As [Phil Greenland] explains in the first part of his excellent write-up, the lithium battery used to keep the real-time clock (RTC) going on the Macintosh SE/30 has a nasty habit of exploding and leaking its corrosive innards all over the board. Looking to both repair the damage on a system that’s already had a battery popped and avoid the issue altogether on pristine boards, he started researching how he could replace the battery with something a bit more modern.

Damage from a ruptured RTC battery.

It turns out, the ATtiny85 is pin-compatible with the Mac’s original RTC chip, and indeed, [Andrew Makousky] had already written some code that would allow the microcontroller to emulate it. This is actually a bit more complex than you might realize, as the original RTC chip was doing double-duty: it also held 256 bytes of parameter random access memory (PRAM), which is where the machine stored assorted bits of info like which drive to boot from and the mouse cursor speed.

But after getting the mod installed, the computer refused to start. It turns out the project targeted earlier machines like the Macintosh Plus and SE, and not his higher-performance SE/30. Thanks to community resources like this KiCad recreation of the SE/30’s motherboard, contemporary technical documents, and his trusty logic analyzer, [Phil] was able to figure out that the timing was off — the code was simply struggling to respond to the faster machine.

[Phil] got things largely working by pushing a lot of the code off into an interrupt handler, thereby increasing the response time. But it operated on a very fine line, the new code only just got the timing within specs, and occasionally it would drift off and result in an error. It was good enough to get the machine up and running again, but not the long-term solution he’d hoped for.

It’s not until we get to the second part of this retrocomputing adventure that [Phil] finally cracks the case. He realized that the solution to get better performance out of the ATtiny85 was to leverage its universal serial interface (USI), which is generally used for SPI and I2C communications. Luckily, the Apple RTC protocol was close enough to I2C that getting everybody speaking the same language wouldn’t be a problem. The only downside was that he needed to use a different set of pins to pull it off.

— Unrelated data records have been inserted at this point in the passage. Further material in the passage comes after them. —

Relaxed surfaces of P2VO6 (C2/c)

Miller indices refer to the conventional cell with roughly a = 9.8 Å, b = 9.0 Å, c = 5.0 Å, beta = 108.5°. A slab's termination, or an adsorbate's site, needn't be the most stable one. Unless it was free, the lattice is the bulk crystal's, which may come from another functional.

A (110) slab (48 O, 16 P and 8 V atoms), relaxed in r2SCAN:
72
Lattice="4.9801 0 0 -2.0459 12.9554 0 0 0 28.746" pbc="T T F"
O 0.704 6.423 7.275
O 2.17 12.901 7.275
P 4.086 0.507 8.6
P 0.573 6.985 8.6
O 2.782 1.453 8.758
O -0.732 7.93 8.757
O 0.274 1.604 8.91
O 1.741 8.082 8.91
P 1.583 1.663 9.779
O 0.565 6.033 9.809
P 3.05 8.141 9.778
O 2.033 12.511 9.809
O 1.675 3.018 10.382
O 3.143 9.496 10.381
V 2.241 5 10.567
V -1.272 11.478 10.567
O 1.586 0.483 10.741
O 3.053 6.961 10.741
O 3.99 4.242 11.499
O 0.477 10.72 11.499
V -0.217 6.231 11.76
V 1.25 12.709 11.76
O 4.023 1.701 11.886
O 0.51 8.179 11.886
P 3.99 3.063 12.443
P 0.477 9.541 12.443
O 1.498 5.195 12.503
O 2.965 11.673 12.503
O 2.719 3.184 13.414
O -0.793 9.663 13.415
O 0.23 3.226 13.458
O 1.698 9.704 13.457
P 1.499 4.184 13.628
P 2.967 10.662 13.628
O -0.943 6.167 13.733
O 0.525 12.645 13.733
O 1.522 4.69 15.013
O 2.988 11.168 15.013
P 2.592 0.195 15.118
P -0.92 6.673 15.118
O 1.372 1.194 15.331
O 3.861 1.153 15.289
O 0.349 7.631 15.288
O 2.84 7.673 15.332
O 4.061 5.662 16.243
O 0.548 12.14 16.243
P 0.101 1.316 16.303
P 1.569 7.794 16.303
O 0.069 2.678 16.86
O 1.536 9.156 16.86
V 0.796 4.626 16.986
V 2.263 11.104 16.986
O 0.101 0.137 17.247
O 1.569 6.615 17.247
O 2.506 3.896 18.005
O -1.007 10.374 18.005
V 3.318 5.857 18.179
V -0.196 12.334 18.179
O 2.416 1.361 18.365
O -1.096 7.839 18.364
O 0.014 4.824 18.937
O 1.48 11.302 18.937
P 2.509 2.716 18.968
P -1.004 9.194 18.967
O 3.818 2.775 19.836
O 0.305 9.253 19.836
O 1.311 2.927 19.989
O 2.777 9.404 19.988
P 0.006 3.872 20.146
P 1.473 10.35 20.146
O -0.125 4.434 21.471
O 1.343 10.911 21.471

A (11-1) slab (72 O, 24 P and 12 V atoms), relaxed in r2SCAN:
108
Lattice="9.6718 0 0 1.0534 10.1082 0 0 0 27.0458" pbc="T T F"
P 1.48 1.987 7.461
P 6.843 7.041 7.461
O 3.071 1.85 7.586
O 8.433 6.904 7.586
O 7.916 3.138 7.788
O 3.607 8.193 7.788
O 0.853 0.888 8.399
O 6.216 5.942 8.399
O 5.698 0.761 8.471
O 1.389 5.815 8.471
O 1.241 3.307 8.635
O 6.604 8.361 8.636
V 4.427 2.276 8.778
O 3.506 4.327 8.84
V 9.79 7.33 8.778
O 8.868 9.381 8.84
P 1.988 4.569 9.04
P 7.35 9.623 9.04
P 7.559 3.035 9.197
P 3.25 8.09 9.197
O 6.013 3.347 9.494
O 1.703 8.402 9.494
V 9.361 0.257 9.724
V 5.052 5.311 9.724
O 8.043 1.828 10.001
O 8.323 4.295 10.036
O 3.734 6.883 10.001
O 4.014 9.349 10.036
O 3.354 1.72 10.29
O 8.716 6.774 10.29
O 1.746 4.694 10.634
O 7.108 9.748 10.634
P 2.692 0.499 10.871
P 8.054 5.553 10.871
O 1.202 0.639 11.183
O 6.564 5.694 11.183
O 4.077 4.43 11.516
O 9.44 9.484 11.516
P 2.612 4.442 11.92
P 7.975 9.496 11.92
O 3.495 0.273 12.235
O 8.857 5.327 12.235
O 6.817 3.178 12.643
O 2.508 8.233 12.643
O 2.068 3.279 12.661
O 7.431 8.333 12.661
O 6.635 0.692 12.806
O 2.326 5.746 12.806
V 5.603 4.856 12.894
V 1.294 9.91 12.894
O 8.924 1.711 12.999
O 4.615 6.765 12.999
P 7.454 1.986 13.24
P 3.145 7.04 13.24
P 3.271 0.358 13.805
P 8.634 5.412 13.806
O 1.801 0.633 14.047
O 7.164 5.687 14.047
O 4.09 1.652 14.24
V 0.813 2.542 14.152
O 9.453 6.706 14.24
V 6.176 7.596 14.152
O 4.348 4.119 14.385
O 9.271 4.219 14.403
O 9.71 9.173 14.385
O 4.962 9.274 14.403
O 7.231 2.071 14.811
O 2.922 7.125 14.811
P 3.804 2.956 15.126
P 9.167 8.01 15.126
O 2.339 2.968 15.53
O 7.701 8.022 15.53
O 9.524 1.704 15.863
O 5.214 6.759 15.863
P 8.033 1.845 16.175
P 3.724 6.899 16.175
O 4.671 2.704 16.412
O 10.033 7.758 16.412
O 7.372 0.624 16.756
O 3.062 5.678 16.756
O 2.683 0.515 17.045
O 7.765 3.103 17.01
O 8.045 5.57 17.044
O 3.456 8.157 17.01
V 1.364 2.087 17.322
V 6.727 7.141 17.322
O 10.075 4.051 17.552
O 5.766 9.105 17.552
P 8.529 4.363 17.848
P 4.219 9.417 17.849
P 4.428 2.829 18.006
P 9.791 7.883 18.006
O 2.911 3.071 18.205
O 8.273 8.125 18.205
V 6.298 0.068 18.268
V 1.989 5.122 18.268
O 5.175 4.091 18.41
O 10.537 9.145 18.41
O 0.2 1.456 18.646
O 5.027 1.583 18.575
O 5.563 6.51 18.647
O 0.718 6.637 18.575
O 8.172 4.26 19.257
O 3.862 9.314 19.257
O 7.655 0.494 19.459
O 3.345 5.548 19.459
P 9.245 0.356 19.585
P 4.936 5.411 19.585

A (31-1) slab (96 O, 32 P and 16 V atoms), relaxed in r2SCAN:
144
Lattice="10.163 0 0 4.2796 14.1029 0 0 0 26.2463" pbc="T T F"
O 2.314 1.062 7.353
O 4.454 8.114 7.352
O 5.101 0.701 7.816
O 7.241 7.752 7.816
O 3.974 4.071 8.001
P 10.224 6.625 7.975
O 6.112 11.123 8
P 12.363 13.677 7.975
V 3.896 2.264 8.052
V 6.036 9.315 8.051
P 1.804 0.899 8.767
O 8.105 1.323 8.821
O 10.571 1.721 8.821
O 11.29 5.916 8.757
O 8.84 6.109 8.825
P 3.944 7.951 8.767
O 10.245 8.374 8.821
O 12.71 8.772 8.821
O 13.429 12.967 8.757
O 10.98 13.161 8.824
P 7.405 6.711 8.888
P 9.544 13.762 8.888
O 6.403 5.604 8.95
O 8.543 12.655 8.95
O 3.687 6.587 9.391
O 5.826 13.638 9.391
V 4.72 4.735 9.523
V 6.859 11.786 9.522
O 2.846 1.675 9.577
O 5.381 2.76 9.592
O 4.986 8.727 9.577
O 7.521 9.811 9.592
P 9.268 1.718 9.707
P 11.407 8.77 9.707
O 9.117 3.226 10.154
O 11.257 10.277 10.154
O 5.232 0.377 10.335
O 7.372 7.428 10.335
V 2.033 5.866 10.604
V 4.173 12.917 10.603
O 3.115 4.064 10.712
O 5.255 11.116 10.712
P 5.506 1.862 10.805
P 7.645 8.913 10.804
O 9.471 0.82 10.896
O 11.61 7.871 10.896
O 5.562 4.846 11.549
O 10.55 4.875 11.469
O 7.701 11.898 11.549
O 12.689 11.926 11.47
O 6.775 1.934 11.557
P 9.352 4.021 11.556
O 8.06 4.94 11.619
O 8.915 8.985 11.557
P 11.492 11.073 11.556
O 10.2 11.991 11.619
O 4.31 2.143 11.827
P 2.991 3.03 11.823
O 6.45 9.194 11.826
P 5.13 10.081 11.822
O 1.774 2.21 11.93
O 3.914 9.261 11.93
P 6.702 4.997 12.48
P 8.842 12.049 12.48
O 3.022 6.211 12.588
O 5.162 13.262 12.588
O 9.28 3.012 12.674
O 11.42 10.064 12.675
V 10.346 1.17 12.773
V 12.486 8.221 12.773
O 6.706 6.484 13.024
O 8.846 13.536 13.024
O 3.156 3.789 13.223
O 5.296 10.841 13.223
V 7.539 2.052 13.474
V 9.679 9.103 13.474
O 8.606 0.21 13.572
O 10.746 7.261 13.572
O 6.84 4.062 13.658
O 8.98 11.114 13.658
P 3.16 5.276 13.766
P 5.3 12.327 13.766
O 5.948 1.012 14.316
O 8.088 8.064 14.316
P 4.732 0.192 14.424
O 3.413 1.079 14.42
P 6.872 7.243 14.424
O 5.552 8.13 14.42
O 1.802 5.333 14.627
O 3.942 12.385 14.627
O 0.948 1.288 14.69
O 4.301 5.427 14.698
P 10.673 6.252 14.69
O 3.088 8.339 14.69
O 6.44 12.478 14.697
P 12.813 13.303 14.69
O 9.476 5.398 14.777
O 11.615 12.45 14.777
P 2.217 1.36 15.442
O 8.415 2.402 15.35
P 4.357 8.411 15.442
O 10.555 9.453 15.35
O 6.748 6.209 15.534
O 8.887 13.26 15.534
V 7.829 4.407 15.643
V 9.969 11.459 15.643
O 2.49 2.845 15.911
O 4.63 9.896 15.911
O 10.908 7.048 16.093
O 13.048 14.099 16.093
P 8.618 1.503 16.54
P 10.758 8.555 16.54
O 2.342 0.462 16.654
O 4.876 1.546 16.669
V 5.143 5.538 16.724
O 4.481 7.513 16.654
O 7.016 8.598 16.669
V 7.283 12.59 16.724
O 6.176 3.686 16.856
O 8.316 10.738 16.856
O 3.459 4.669 17.296
O 5.599 11.721 17.296
O 7.315 1.501 17.425
O 9.781 1.899 17.426
P 2.458 3.563 17.359
O 11.185 4.164 17.422
O 9.455 8.552 17.425
O 11.921 8.95 17.426
P 4.598 10.614 17.358
O 13.325 11.215 17.422
P 5.918 2.322 17.48
O 8.736 4.357 17.489
P 8.058 9.374 17.479
O 10.876 11.409 17.489
V 3.826 0.958 18.195
O 5.889 6.202 18.246
V 5.966 8.009 18.195
O 8.03 13.253 18.246
P 9.802 3.648 18.272
P 11.942 10.699 18.271
O 2.621 2.521 18.43
O 4.761 9.572 18.43
O 5.408 2.159 18.894
O 7.548 9.211 18.894

A (110) slab (48 O, 16 P and 8 V atoms), relaxed in r2SCAN:
72
Lattice="4.9801 0 0 -2.0459 12.9554 0 0 0 26.78" pbc="T T F"
O 2.071 5.163 7.204
O -1.442 11.641 7.204
O 1.858 2.609 7.512
O 3.325 9.086 7.512
V 1.334 0.605 7.71
V 2.801 7.082 7.71
P 2.006 3.975 8.102
P -1.507 10.453 8.103
O -0.522 6.087 8.281
O 0.945 12.565 8.281
O 3.305 3.951 9.051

In the end, he had to abandon the classic DIP-8 style ATtiny85 and design a tiny custom PCB around the SOIC-8 version. This not only let him route the pins differently, but enabled him to tack on an external crystal oscillator that boasts a bit higher resolution than the chip’s built-in facilities.

We’ve previously seen creative (or just desperate) hackers “re-pin” an ATtiny85 by flipping the leads around and adding bodge wires; a very literal hack that might have also worked here. But we think the custom PCB was worth the extra effort to produce a permanent drop-in solution that other Mac SE/30 owners can benefit from. After all, what some consider the best computer ever made deserves no less.